To generate our test.mo
file from the above (which we save as test.txt
) we would run this line:
gencat test.mo test.txt
Finding What Catalog to Load
Okay, that was all very simple, now comes the tricky part. Which catalog to actually open?
The catopen
function can take an absolute path, but that’s no good, as the idea is that the user can change the language without recompiling our program. Instead, if we specify just the name, the system will use the value of the NLSPATH
environment variable to figure out where the file is located.
This variable can contain multiple locations (separated with a colon) and it can contain placeholders, such as a placeholder for the current language.
So what is the default value of NLSPATH
on Mac OS X? Well, it is unset, and the catopen
function has a default value (for when it is unset) which is useless on Mac, since the locations it points to do not exist with a default install of Tiger.

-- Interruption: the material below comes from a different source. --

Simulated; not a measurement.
{"formula": "Fe5W(PO4)6", "space_group": "P1", "property": "Bader charges", "method": {"name": "r²SCAN+U (U = 2.5 eV on Fe and 3 eV on W), with Bader's analysis of the density", "program": "our DFT code", "known_error": "In our tests on over 100 crystals, our DFT code's and VASP's mean charges of an element differed by 0.01 e in the median, and by about 0.3 e at most, in perchlorates, where our DFT code's match a calculation with all the electrons."}, "notes": ["Sites are numbered by element in the order of the structure's list, and are given only where an element's atoms differ by 0.05 e or more.", "A Bader charge is not an oxidation state: in a salt it's usually smaller, and in an alloy it also counts how the atoms share the space.", "Our own script averages the atoms' charges, and gives any maximum of the density on a bond between two like atoms of a non-metal or metalloid to those atoms.", "The values leave out spin–orbit coupling.", "The remaining notes are on the crystal's structure and ground state.", "The gap in r²SCAN+U may be too narrow, but a U on Mo or W can also open a gap in a crystal that is really a metal.", "The magnetic orders were compared without spin–orbit coupling, which is strong on W, and can change which is lowest.", "r²SCAN+U can choose the wrong magnetic order, or give one to a crystal that really has none.", "With a U, an order of the d orbitals can distort a crystal far more than it really does."], "caution": "The crystal's structure or ground state is in some doubt; see the notes after the results.", "structure": {"cell": {"a": 8.447, "b": 8.522, "c": 8.527, "alpha": 60.73, "beta": 61.03, "gamma": 61.02}, "sites": [["Fe", "1a", 0, 0, 0], ["Fe", "1a", 0.1407, 0.1432, 0.1412], ["Fe", "1a", 0.5007, 0.5021, 0.501], ["Fe", "1a", 0.6428, 0.6457, 0.6446], ["Fe", "1a", 0.7858, 0.7906, 0.7906], ["W", "1a", 0.287, 0.2899, 0.2895], ["P", "1a", 0.0969, 0.6934, 0.3984], ["P", "1a", 0.1886, 0.6076, 0.8917], ["P", "1a", 0.3967, 0.0997, 0.694], ["P", "1a", 0.603, 0.8934, 0.1889], ["P", "1a", 0.6936, 0.3989, 0.1004], ["P", "1a", 0.8895, 0.1906, 0.607], ["O", "1a", 0.0289, 0.6369, 0.8363], ["O", "1a", 0.0547, 0.2129, 0.4067], ["O", "1a", 0.0874, 0.8828, 0.2342], ["O", "1a", 0.1443, 0.531, 0.3277], ["O", "1a", 0.1473, 0.7587, 0.963], ["O", "1a", 0.2087, 0.4082, 0.0579], ["O", "1a", 0.2346, 0.0859, 0.8849], ["O", "1a", 0.2534, 0.6452, 0.4675], ["O", "1a", 0.3255, 0.1446, 0.5321], ["O", "1a", 0.3854, 0.5884, 0.7362], ["O", "1a", 0.4011, 0.0586, 0.21], ["O", "1a", 0.4628, 0.2578, 0.6451], ["O", "1a", 0.532, 0.3254, 0.1462], ["O", "1a", 0.5535, 0.906, 0.7007], ["O", "1a", 0.5853, 0.7359, 0.3831], ["O", "1a", 0.6322, 0.8402, 0.0296], ["O", "1a", 0.6444, 0.4648, 0.2575], ["O", "1a", 0.6973, 0.5562, 0.9075], ["O", "1a", 0.7337, 0.386, 0.5855], ["O", "1a", 0.7545, 0.9668, 0.1479], ["O", "1a", 0.836, 0.0304, 0.6369], ["O", "1a", 0.8863, 0.237, 0.0887], ["O", "1a", 0.9012, 0.699, 0.5535], ["O", "1a", 0.9613, 0.1505, 0.7583]], "relaxed_in": "r²SCAN+U (U = 2.5 eV on Fe and 3 eV on W)", "starting_structure": "a calculated one from the Materials Project"}, "values": {"mean_charges_e": {"Fe": 1.88, "W": 3.0, "P": 3.9, "O": -1.49}, "charges_of_unlike_sites_e": {"Fe1": 2.07, "Fe2": 1.58, "Fe3": 2.07, "Fe4": 1.59, "Fe5": 2.07, "O1": -1.5, "O2": -1.45, "O3": -1.52, "O4": -1.4, "O5": -1.5, "O6": -1.46, "O7": -1.51, "O8": -1.51, "O9": -1.41, "O10": -1.52, "O11": -1.46, "O12": -1.51, "O13": -1.41, "O14": -1.51, "O15": -1.52, "O16": -1.5, "O17": -1.51, "O18": -1.52, "O19": -1.51, "O20": -1.5, "O21": -1.5, "O22": -1.52, "O23": -1.52, "O24": -1.5}, "mean_basin_volumes_Å3": {"Fe": 8.9, "W": 9.7, "P": 2.8, "O": 15.3}}, "ground_state": {"method": "r²SCAN+U", "program": "our DFT code", "energy_above_hull_meV_per_atom": 25, "magnetic_order": "ferrimagnetic", "kind_of_order_is_decided_in_this_method": false}, "notes_on_the_results": {"notes": ["The remaining notes are on the crystal's structure and ground state.", "The crystal's structure is within 0.1 Å of space group R3.", "The crystal's relaxation began in space group R3 with 36 atoms in the primitive cell, and didn't keep that symmetry.", "The magnetic order is undecided, since the lowest states are too close to rank with confidence."]}, "run_times": {"this_property": ["Our DFT code, r²SCAN+U single point with Bader charges (36 atoms, 90 k-points, spin-polarised): 4.6 min on 16 vCPUs (AMD EPYC)."]}}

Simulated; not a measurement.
{"formula": "Ti3ZnGa2", "space_group": "P4/mmm", "property": "orbital make-up of the electronic states", "method": {"name": "r²SCAN, with Löwdin's projections of the states", "program": "our DFT code", "known_error": "In our tests on 61 crystals, our DFT code and VASP agreed within 0.05 eV on a centre and 1 point on a share nine times in ten, but another choice of orbitals often changes a share by 10 to 60% of itself, and typically moves a centre by 0.1 eV, or by 0.3 for an early metal's d and 0.7 for a metal's p."}, "notes": ["Our DFT code projects the states on free atoms' orbitals, made orthogonal by Löwdin's method, and our own script averages over energy, so counts and shares are approximate.", "A shell's centre is the mean energy of the middle 80% of its filled states, over all its element's atoms, and its marks are the means around their 10% and 90% points. Its count includes its share of the bonds, so a formally empty shell has one too.", "In our tests against measurement (in arXiv:1505.05245 and arXiv:2007.11150), r²SCAN put the d states of Zn and Cd 1.6 to 3.2 eV too high.", "Energies are from the Fermi level, and states are counted down to −17 eV. A shell may have gaps between its marks, so its centre is a mean and needn't be a level. Weight in a distant band can pull a mark far out, and the centre too.", "Densities of states are of both spins, and are converged to about 5%, except beside narrow peaks and in dips. Those at the Fermi level are averaged over about 0.1 eV, so beside a steep edge they take in its tail.", "The rest of the states lies in shells that aren't named, such as most elements' outer s, or in no orbital, as between the atoms. Most metals' empty p shells aren't projected on, so their neighbours' counts and shares take in part of that weight.", "The remaining notes are on the crystal's structure and ground state.", "r²SCAN can give a metal moments that are too large, or that the real one lacks, and can choose the wrong order."], "caution": "The crystal's structure or ground state is in some doubt; see the notes after the results.", "structure": {"cell": {"a": 2.799, "c": 11.864}, "sites": [["Ti", "1a", 0, 0, 0], ["Ti", "2g", 0, 0, 0.3342], ["Zn", "1d", 0.5, 0.5, 0.5], ["Ga", "2h", 0.5, 0.5, 0.1662]], "relaxed_in": "r²SCAN", "starting_structure": "a calculated one from the Alexandria database"}, "values": {"filled_shells": {"Ti 3d": {"electrons_per_atom": 3.0, "centre_eV": -1.66, "lower_mark_eV": -4.5, "upper_mark_eV": -0.4}, "Zn 3d": {"electrons_per_atom": 9.9, "centre_eV": -7.28, "lower_mark_eV": -7.6, "upper_mark_eV": -7.0}, "Ga 4s": {"electrons_per_atom": 1.1, "centre_eV": -7.05, "lower_mark_eV": -9.7, "upper_mark_eV": -3.4}, "Ga 4p": {"electrons_per_atom": 2.5, "centre_eV": -3.34, "lower_mark_eV": -7.7, "upper_mark_eV": -1.1}}, "states_at_the_fermi_level_per_eV_per_atom": 0.45, "mean_states_per_eV_per_atom_in_ranges_from_the_fermi_level": {"−1.5 to 0 eV": 0.66, "−0.3 to 0 eV": 0.49, "0 to 0.3 eV": 0.48, "0 to 1.5 eV": 0.75}, "shares_at_the_fermi_level_percent": {"Ti 3d": 80, "Ga 4p": 10, "Ga 4s": 1, "the rest": 9}, "states_at_the_fermi_level_per_eV_per_atom_of_its_element": {"Ti 3d": 0.71, "Zn 3d": 0.013, "Ga 4s": 0.011, "Ga 4p": 0.14}}, "ground_state": {"method": "r²SCAN", "program": "our DFT code", "energy_above_hull_meV_per_atom": 24, "magnetic_order": "antiferromagnetic", "kind_of_order_is_decided_in_this_method": false}, "notes_on_the_results": {"notes": ["Within 1.5 eV of the Fermi level the density of states, per eV and atom and averaged over about 0.1 eV, is highest (1.18) at the upper end of that range. Within 1.5 eV of the Fermi level it is lowest (0.45) at the Fermi level.", "The remaining notes are on the crystal's structure and ground state.", "The magnetic order is undecided, since the lowest states are too close to rank with confidence."]}, "run_times": {"this_property": ["Our DFT code, r²SCAN single point with density of states, 3 runs (12 atoms, 1,587-point k-mesh for the density of states, spin-polarised): from 44 s (1,083 k-points) to 2.2 min (507 k-points) on 16 vCPUs (AMD EPYC), summing to 3.9 min."]}}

It seems Mac OS X keeps the catalogs under /usr/share/locale/…/LC_MESSAGES
. Here the three dots refer to the actual language, e.g. en_US
, da_DK
, etc. In the NLSPATH
we can use %L
as placeholder for the current language, so it would seem that this line would be required in our shell startup (e.g. .profile
):
export NLSPATH=/usr/share/locale/%L/LC_MESSAGES/%N
The last %N
is a placeholder for the actual message catalog name, e.g. test.mo
in our code above.
So now that we have established this path, we would need to copy our test.mo
to /usr/share/locale/da_DK/LC_MESSAGES
.
Changing Language
If we run our command it still gives the english message because we have not changed the language yet. So how to do that? Ideally I think one should be able to set the LC_MESSAGES
environment variable to da_DK
, but on Darwin the only variable used, when resolving NLSPATH
is LANG
, so this is the variable we need to set to da_DK
.
And that’s it! So here are all the steps:
# first compile our test command
gcc -o test test.cc
# generate the message catalog
gencat test.mo test.txt
# install it (requires sudo)
sudo cp test.mo /usr/share/locale/da_DK/LC_MESSAGES
# now export the NLSPATH variable
export NLSPATH=/usr/share/locale/%L/LC_MESSAGES/%N
After this, we can run the command with either danish or default (english) output:
% LANG=da_DK ./test
Dette er en test
% ./test
This is a test!
Closing Notes
I refer above to da_DK
as the language. It really is the language, then an underscore, and then the country/region (territory). One can refer to the language (subpart) in NLSPATH
using %l
and to the territory using %t
.
It is also possible to provide an encoding (codeset), e.g.:
export LANG=da_DK.UTF-8
And this encoding can be referred to in the NLSPATH
as %c
. If you look in /usr/share/locale
you will see that there actually are subdirectories for all of the following:
da
da_DK
da_DK.ISO8859-1
da_DK.ISO8859-15
da_DK.UTF-8
I don’t know what the intended usage of these subdirectories are. Maybe the idea is to set NLSPATH
to something like this (I wrapped the line for display purposes):
export NLSPATH=
/usr/share/locale/%L/LC_MESSAGES/%N
:/usr/share/locale/%l_%t/LC_MESSAGES/%N
:/usr/share/locale/%l/LC_MESSAGES/%N
I should also add that based on the manual for catopen
, it sounds like providing NL_CAT_LOCALE
as flag is the right way, as it will then use the LC_MESSAGES
locale category (of the current locale). I was however unsuccessful in changing the current locale away from C
. So using that flag meant I never got the localized messages, no matter what value I gave LANG
, LC_ALL
, LC_MESSAGES
, etc.
I do get the feeling that either I am missing something, or no-one ever actually made sure that this stuff works as it should for Darwin.